Ice cream and flour is all you need to make a cake that 'tastes like Disneyland'.
Ice cream and flour is all you need to make a cake that 'tastes like Disneyland'.

Have you ever wanted to disguise how much ice cream you consume from your partner or kids? Well now you can with this oh-so-easy baking recipe that blends two of our favourite things.

If after a long day you’re like me – tired but hungry – then you’re probably on the lookout for a quick and easy bake that doesn’t require too much preparation, waiting time or washing up.

Searching for something exactly like that I stumbled across the perfect solution – a cake made with ice cream.

It really doesn’t matter what flavour you choose but most ice creams have about the same amount of egg, milk and sugar in them that you would usually put into a cake, so it would make sense. The only other ingredient you need is flour.

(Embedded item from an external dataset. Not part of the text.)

15.384], [-3.967, 4.251, 15.414], [-1.99, 8.188, 15.45], [-6.648, 5.803, 15.429], [1.026, 4.46, 15.412], [-2.316, 11.218, 15.491], [-1.676, 5.617, 15.588], [2.079, 6.41, 17.502], [-3.355, 8.893, 17.512], [-2.682, 3.587, 17.552], [-5.327, 4.98, 17.57], [-0.617, 7.705, 17.566], [0.047, 2.424, 17.564], [1.672, 9.027, 17.404], [-5.644, 7.653, 17.428], [-1.008, 10.311, 17.474], [-3.709, 11.708, 17.478], [-3.051, 6.288, 17.522], [-0.229, 5.04, 17.529], [0.338, 9.658, 19.61], [-1.647, 5.652, 19.574], [-2.349, 10.961, 19.568], [-4.348, 6.956, 19.616], [3.008, 8.368, 19.594], [1.04, 4.324, 19.618], [-1.322, 2.997, 19.595], [0.718, 6.996, 19.58], [-3.995, 4.299, 19.598], [-1.996, 8.308, 19.585], [-6.665, 5.653, 19.595], [-4.665, 9.657, 19.56], [-0.651, 7.646, 21.658], [-2.652, 3.65, 21.667], [-3.336, 8.966, 21.64], [-5.343, 4.952, 21.674], [2.024, 6.324, 21.666], [0.017, 2.334, 21.679], [1.677, 8.992, 21.67], [-0.31, 4.993, 21.66], [-0.999, 10.31, 21.663], [-2.988, 6.306, 21.657], [-3.666, 11.657, 21.646], [-5.661, 7.649, 21.691], [-1.648, 5.645, 23.713], [0.357, 9.656, 23.742], [-4.318, 6.98, 23.728], [-2.354, 10.948, 23.721], [1.022, 4.344, 23.774], [3.024, 8.344, 23.723], [0.698, 6.995, 23.744], [-1.31, 2.987, 23.763], [-1.99, 8.312, 23.721], [-3.988, 4.31, 23.725], [-4.644, 9.651, 23.743], [-6.679, 5.666, 23.746]]}}], "notes_on_the_results": {"notes": ["the search could add or remove atoms at the chemical potentials given, as if from a reservoir, and the interface energy includes what that gained; had the two crystals been their only source, with pure elements left over or the alloy's proportions shifted, the same cells would give 0.92 J/m², or less if those elements reacted in turn", "along (001) this ordered alloy is a stack of pure planes, and the search tried only three of each face's four endings, so which parent compound's layer meets the contact, and a surplus of up to a plane, may come from that limit or from only a slight preference"]}, "run_times": ["structure search with the learned potential PET-MAD, 6 runs (107 to 208 atoms): 467 to 1,009 s each on 16 vCPUs (AMD EPYC, Intel Xeon).", "r²SCAN relaxation in our DFT code, 3 runs (107 to 171 atoms): 153 to 222 s each on 16 vCPUs (Intel Xeon).", "r²SCAN single point in our DFT code (140 atoms): 1,884 s on 16 vCPUs (Intel Xeon).", "r²SCAN relaxation in our DFT code (208 atoms): 393 s on 60 vCPUs (AMD EPYC).", "r²SCAN single point in our DFT code, 2 runs (171 to 208 atoms): 122 to 303 s each on 60 vCPUs (AMD EPYC).", "r²SCAN single point in our DFT code (107 atoms): 229 s on 16 vCPUs (AMD EPYC)."]}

I used Tesco’s finest ice cream and some gluten-free flour.

I attempted to make a coffee and vanilla loaf at first but the lady in the tutorial I watched had a very strong French accent – I thought she’d said to put the oven at 140C but the loaf didn’t rise very high. However, my partner did comment that it “smells and tastes like Disneyland” – seeing as he’s never been to Disneyland I thought it strange but also took it as a good sign.

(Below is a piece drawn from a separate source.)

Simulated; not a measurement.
{"formula": "Zr2Nb2Au", "space_group": "I4/mmm", "property": "relaxed structure and formation energy", "method": {"name": "r²SCAN", "program": "our DFT code", "known_error": "On alloys and other crystals with few anions or none in our tests, it missed measured formation enthalpies by 0.05 eV per atom and volumes by 1.5% on average. Its competing phases and elements may have used one too. Put on one zero, their energies agreed within 0.13 meV per atom in nine of ten, but about one magnetic run in fifty ended in another state."}, "notes": ["A learned potential took the relaxation's first steps, and DFT finished it. No distortion of lower symmetry was looked for, except any that an order of spins or orbitals brings, so the crystal may be unstable against one.", "The values with spin–orbit coupling rest on a further run, with no atom moved. All the others leave it out. In our tests on six compounds, our DFT code and VASP differed by 0.01 eV per atom on average in the coupling's effect on the formation energy.", "The hull is built from a list of measured and predicted phases of these elements, in the same method. Most of those were relaxed by a learned potential and then loosely by DFT, which in a few left the potential's cell as it was.", "In our tests the cohesive energies of 22 transition metals missed by 0.4 eV per atom on average, and a compound carries its elements' errors in proportion.", "The states at the Fermi level are averaged over about 0.1 eV.", "The formation energy is relative to ω-Zr (lower in r²SCAN than its usual form), bcc Nb and fcc Au.", "Our list of phases has no other structure of this formula, so none was compared."], "values": {"formation_energy_eV_per_atom": -0.269, "energy_above_hull_meV_per_atom": 2, "cohesive_energy_eV_per_atom": 5.8, "band_gap_eV": 0.0, "states_at_fermi_level_per_eV_per_atom": 0.83, "unenhanced_sommerfeld_coefficient_mJ_per_K2_per_mol_of_atoms": 1.96, "density_g_per_cm3": 9.59, "volume_Å3_per_atom": 19.58, "magnetic_order": "none", "formation_energy_with_spin_orbit_eV_per_atom": -0.286, "band_gap_with_spin_orbit_eV": 0.0, "states_at_fermi_level_with_spin_orbit_per_eV_per_atom": 0.81, "dimensions_of_bonding": 3, "is_polar": false, "nearest_neighbours_Å": {"Nb–Nb": 2.84, "Zr–Au": 2.97}, "neighbours": {"Zr": "4 Au at 2.97 Å, 5 Nb (4 at 2.97 and 1 at 3.24 Å) and 5 Zr (4 at 3.41 and 1 at 3.46 Å)", "Nb": "8 Nb (4 at 2.84 and 4 at 3.41 Å), 5 Zr (4 at 2.97 and 1 at 3.24 Å) and 1 Au at 3.47 Å", "Au": "8 Zr at 2.97 Å, 4 Au at 3.41 Å and 2 Nb at 3.47 Å"}, "lowest_mixture_of_other_formulas": [{"formula": "Zr2Au", "space_group": "I4/mmm", "share_of_atoms": 0.6, "formation_energy_eV_per_atom": -0.452, "structure_is_from": "the Materials Project"}, {"formula": "Nb", "share_of_atoms": 0.4}], "energy_above_that_mixture_meV_per_atom": 2}, "structure": {"cell": {"a": 3.408, "c": 16.866}, "sites": [["Zr", "4e", 0, 0, 0.3975], ["Nb", "4e", 0, 0, 0.2056], ["Au", "2a", 0, 0, 0]], "relaxed_in": "r²SCAN", "before_relaxation": {"source": "a guess, made by putting other elements into another crystal's structure, and relaxing or resizing it with learned potentials", "space_group": "I4/mmm", "cell": {"a": 3.425, "c": 16.787}, "sites": [["Zr", "4e", 0, 0, 0.3976], ["Nb", "4e", 0, 0, 0.2052], ["Au", "2a", 0, 0, 0]]}}, "notes_on_the_results": {"notes": ["The relaxed crystal is itself among the listed phases, one built by analogy with a form of Zr₂Nb₂Rh.", "No lower state came from starting with parallel or opposed spins."]}, "run_times": {"relaxation_and_ground_state": ["The learned potential PET-MAD, first guess at the structure, which DFT may not use (5 atoms): 11 s on 4 vCPUs (Intel Xeon).", "Our DFT code, r²SCAN single point, 16 runs: from 8 s (5 atoms, 400 k-points, light settings) to 24 s (10 atoms, 200 k-points, spin-polarised, light settings) on 4 vCPUs (AMD EPYC), summing to 4.1 min.", "Our DFT code, r²SCAN relaxation (5 atoms, 512 k-points, 6 steps): 18 s on 4 vCPUs (AMD EPYC).", "Our DFT code, r²SCAN single point with band energies (5 atoms, 512 k-points, bands at 198 k-points): 15 s on 4 vCPUs (AMD EPYC).", "Our DFT code, r²SCAN single point with density of states (5 atoms, 243 k-points, 1,944-point k-mesh for the density of states): 13 s on 4 vCPUs (AMD EPYC).", "Our DFT code, r²SCAN+SOC single point with density of states (5 atoms, 243 k-points, 1,944-point k-mesh for the density of states): 12 s on 16 vCPUs (AMD EPYC).", "Together these used 23 vCPU-minutes."]}}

Then I tried it again using the remaining ice cream to make muffins and setting the oven to 180C and it worked like a charm.

I have a gluten allergy so I used gluten-free self-raising flour and the only ice cream I could see that didn’t have gluten in it – Tesco’s finest. But really, any flour and ice cream can be used.


Two-ingredient ice cream bake

(Makes one loaf or 6 muffins) 

Ice cream cake and muffins.
Ingredients
  • 150g of your favourite ice cream, at room temperature
    (if you want to do a marble effect as I did then you will need 150g of two different flavours and colours if possible) 
  • 70g self-raising flour
    (again, if doing marble effect, you will need 2 bowls of 70g flour, one for each flavour of ice cream you are using) 
Method
  1. Preheat the oven to 180C.
  2. Prepare a muffin tray or loaf tin, depending on what form you want your bake to take.
  3. Place the ice cream in separate bowls and ensure there is a bowl of flour for each bowl of ice cream.
  4. Pour one of the bowls of flour into one of the bowls of ice cream and keep folding and stirring until it forms a cake-like batter. The more melted the ice cream is, the easier this will be.
  5. Pour the second bowl of flour into the other bowl of ice cream and repeat.
  6. Once you have two bowls that have a cake like consistency, start layering them up to form a marble effect. For the loaf I did one scoop of the vanilla batter, then a coffee scoop alongside it, then vanilla, then coffee. Then I went over the top and alternated so there was a layer of coffee on top of the vanilla etc. For the muffins, I filled the cases with the coffee batter first then put a layer of vanilla on top.
  7. To get a marble effect over the top of the cake, drag a skewer or knife along the top.
  8. Bake for 15-20 minutes and watch the oven consistently in the hope it makes it bake faster, as per the picture below.
Rebecca watching the oven, hoping it makes the ice cream cake bake faster.